• _Exercise directions_: Write out exactly the lines running from the one that contains "Al 7.504 6.008 -9.009" through the end of the material.

• _Data excerpts_:
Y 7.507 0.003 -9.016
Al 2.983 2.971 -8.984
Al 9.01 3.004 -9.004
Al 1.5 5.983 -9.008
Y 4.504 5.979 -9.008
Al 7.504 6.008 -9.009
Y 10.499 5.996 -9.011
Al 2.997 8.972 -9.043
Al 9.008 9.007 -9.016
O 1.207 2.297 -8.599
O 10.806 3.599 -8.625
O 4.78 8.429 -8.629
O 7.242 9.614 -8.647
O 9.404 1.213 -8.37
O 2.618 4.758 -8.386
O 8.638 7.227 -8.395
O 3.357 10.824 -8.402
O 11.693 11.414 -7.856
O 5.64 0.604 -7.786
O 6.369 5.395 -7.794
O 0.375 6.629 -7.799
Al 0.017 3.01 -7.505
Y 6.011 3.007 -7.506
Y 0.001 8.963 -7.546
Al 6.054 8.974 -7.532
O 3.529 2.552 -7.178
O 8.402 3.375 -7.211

• _Your solution_:
Al 7.504 6.008 -9.009
Y 10.499 5.996 -9.011
Al 2.997 8.972 -9.043
Al 9.008 9.007 -9.016
O 1.207 2.297 -8.599
O 10.806 3.599 -8.625
O 4.78 8.429 -8.629
O 7.242 9.614 -8.647
O 9.404 1.213 -8.37
O 2.618 4.758 -8.386
O 8.638 7.227 -8.395
O 3.357 10.824 -8.402
O 11.693 11.414 -7.856
O 5.64 0.604 -7.786
O 6.369 5.395 -7.794
O 0.375 6.629 -7.799
Al 0.017 3.01 -7.505
Y 6.011 3.007 -7.506
Y 0.001 8.963 -7.546
Al 6.054 8.974 -7.532
O 3.529 2.552 -7.178
O 8.402 3.375 -7.211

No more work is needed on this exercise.